Small caps tend on aggregate to outperformed large caps across an economic cycle. Over the past 10 years, Alain Caffort, co-manager of the Pictet Small Cap Europe fund, says European smaller companies outperformed European larger companies by 3.7 per cent annualised.

The performance of European smaller companies is measured by the MSCI Europe Small Cap Net TR index.
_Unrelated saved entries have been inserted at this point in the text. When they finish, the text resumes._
Relaxed structures: HfWRuC

One point defect at a time was put into HfWRuC: C interstitial; W interstitial; H interstitial. The perfect cell has 32 atoms. Its lattice was held, and the atoms relaxed.

A neutral C interstitial in HfWRuC (P-6m2), 32-atom cell, relaxed in r2SCAN:
{"group": "P3m1", "cell": {"a": 6.106, "c": 13.66}, "sites": [["C", "1c", "2/3", "1/3", 0.2344], ["C", "1c", "2/3", "1/3", 0.4478], ["C", "1c", "2/3", "1/3", 0.7581], ["C", "3d", 0.1657, 0.3313, 0.2384], ["C", "3d", 0.1681, 0.3362, 0.7606], ["Hf", "1a", 0, 0, 0.3406], ["Hf", "1a", 0, 0, 0.6669], ["Hf", "3d", 0.003, 0.5015, 0.6576], ["Hf", "3d", 0.5001, 0.0001, 0.3374], ["Ru", "1a", 0, 0, 0.9987], ["Ru", "1b", "1/3", "2/3", 0.4978], ["Ru", "3d", 0.0016, 0.5008, 0.9992], ["Ru", "3d", 0.3168, 0.1584, 0.5016], ["W", "1b", "1/3", "2/3", 0.1533], ["W", "1b", "1/3", "2/3", 0.8458], ["W", "3d", 0.332, 0.166, 0.1519], ["W", "3d", 0.3362, 0.1681, 0.8462]]}

A neutral C interstitial in HfWRuC (P-6m2), 32-atom cell, relaxed in PBEsol:
{"group": "P3m1", "cell": {"a": 6.066, "c": 13.616}, "sites": [["C", "1a", 0, 0, 0.2357], ["C", "1a", 0, 0, 0.4508], ["C", "1a", 0, 0, 0.7574], ["C", "3d", 0.0013, 0.5006, 0.2385], ["C", "3d", 0.5016, 0.0032, 0.7603], ["Hf", "1b", "1/3", "2/3", 0.3385], ["Hf", "1b", "1/3", "2/3", 0.6676], ["Hf", "3d", 0.3328, 0.1664, 0.338], ["Hf", "3d", 0.336, 0.168, 0.6573], ["Ru", "1b", "1/3", "2/3", 0.9987], ["Ru", "1c", "2/3", "1/3", 0.4984], ["Ru", "3d", 0.1784, 0.3567, 0.5009], ["Ru", "3d", 0.3347, 0.1674, 0.9991], ["W", "1c", "2/3", "1/3", 0.1536], ["W", "1c", "2/3", "1/3", 0.8454], ["W", "3d", 0.1651, 0.3303, 0.8459], ["W", "3d", 0.167, 0.334, 0.152]]}

A neutral W interstitial in HfWRuC (P-6m2), 32-atom cell, relaxed in r2SCAN:
{"group": "Amm2", "cell": {"a": 13.66, "b": 6.106, "c": 10.576}, "sites": [["C", "4c", 0.2524, 0, 0.9717], ["C", "4c", 0.2527, 0, 0.4661], ["C", "8f", 0.253, 0.248, 0.721], ["Hf", "4c", 0.1508, 0, 0.1374], ["Hf", "4c", 0.153, 0, 0.6373], ["Hf", "8f", 0.1517, 0.2498, 0.8864], ["Ru", "2a", 0, 0, 0.3048], ["Ru", "2a", 0, 0, 0.8021], ["Ru", "4d", 0, 0.2474, 0.5535], ["Ru", "4e", 0.5, 0.1934, 0.4303], ["Ru", "4e", 0.5, 0.2022, 0.7125], ["W", "2b", 0.5, 0, 0.0677], ["W", "4c", 0.3426, 0, 0.8062], ["W", "4c", 0.3434, 0, 0.2962], ["W", "8f", 0.3359, 0.2473, 0.5518]]}

A neutral W interstitial in HfWRuC (P-6m2), 32-atom cell, relaxed in PBEsol:
{"group": "Amm2", "cell": {"a": 13.616, "b": 6.066, "c": 10.507}, "sites": [["C", "4c", 0.2474, 0, 0.9886], ["C", "4c", 0.2478, 0, 0.4827], ["C", "8f", 0.247, 0.248, 0.733], ["Hf", "4c", 0.3465, 0, 0.8171], ["Hf", "4c", 0.3487, 0, 0.3169], ["Hf", "8f", 0.3481, 0.2497, 0.5679], ["Ru", "2b", 0.5, 0, 0.15], ["Ru", "2b", 0.5, 0, 0.6527], ["Ru", "4d", 0, 0.1923, 0.0256], ["Ru", "4d", 0, 0.2015, 0.744], ["Ru", "4e", 0.5, 0.2472, 0.9009], ["W", "2a", 0, 0, 0.3885], ["W", "4c", 0.1569, 0, 0.1579], ["W", "4c", 0.1576, 0, 0.6476], ["W", "8f", 0.1645, 0.247, 0.9023]]}

A neutral H interstitial in HfWRuC (P-6m2), 32-atom cell, relaxed in r2SCAN:
{"group": "P-6m2", "cell": {"a": 6.106, "c": 13.66}, "sites": [["C", "2i", "2/3", "1/3", 0.2407], ["C", "6n", 0.1665, 0.3329, 0.2408], ["H", "1b", 0, 0, 0.5], ["Hf", "2g", 0, 0, 0.3414], ["Hf", "6n", 0.0007, 0.5003, 0.3424], ["Ru", "1a", 0, 0, 0], ["Ru", "1d", "1/3", "2/3", 0.5], ["Ru", "3j", 0.0008, 0.5004, 0], ["Ru", "3k", 0.3551, 0.1776, 0.5], ["W", "2h", "1/3", "2/3", 0.1547], ["W", "6n", 0.3337, 0.1669, 0.1543]]}

A neutral H interstitial in HfWRuC (P-6m2), 32-atom cell, relaxed in PBEsol:
{"group": "P-6m2", "cell": {"a": 6.066, "c": 13.616}, "sites": [["C", "2i", "2/3", "1/3", 0.2409], ["C", "6n", 0.1664, 0.3329, 0.241], ["H", "1b", 0, 0, 0.5], ["Hf", "2g", 0, 0, 0.3414], ["Hf", "6n", 0.0008, 0.5004, 0.342], ["Ru", "1a", 0, 0, 0], ["Ru", "1d", "1/3", "2/3", 0.5], ["Ru", "3j", 0.0007, 0.5003, 0], ["Ru", "3k", 0.3569, 0.1784, 0.5], ["W", "2h", "1/3", "2/3", 0.1547], ["W", "6n", 0.3336, 0.1668, 0.1544]]}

European Larger Companies performance was measured by the MSCI Daily Net TR Europe Index.

The figure stated above is based on data collected from 31 May 2005 to 31 May 2015 in euros.

Ultimately, Ollie Beckett, manager of Henderson Horizon Pan European Smaller Companies fund, says advisers should be aware that an individual fund’s performance should depend on a combination of timing – investing when share prices are below their long-term average – and stock selection.

Laurent Inglebert, investment manager at Aberdeen Asset Management, says his objective for Aberdeen’s European Smaller Companies fund is to outperform the HSBC Smaller Companies Europe by 3 per cent gross a year on a rolling three-year basis.

He says Aberdeen does not manage the fund to specific ex-ante tracking error and volatility targets, but have set an upper tracking error ceiling of 9 per cent.

Mr Inglebert adds he would consider 3 per cent a minimum return given his active style.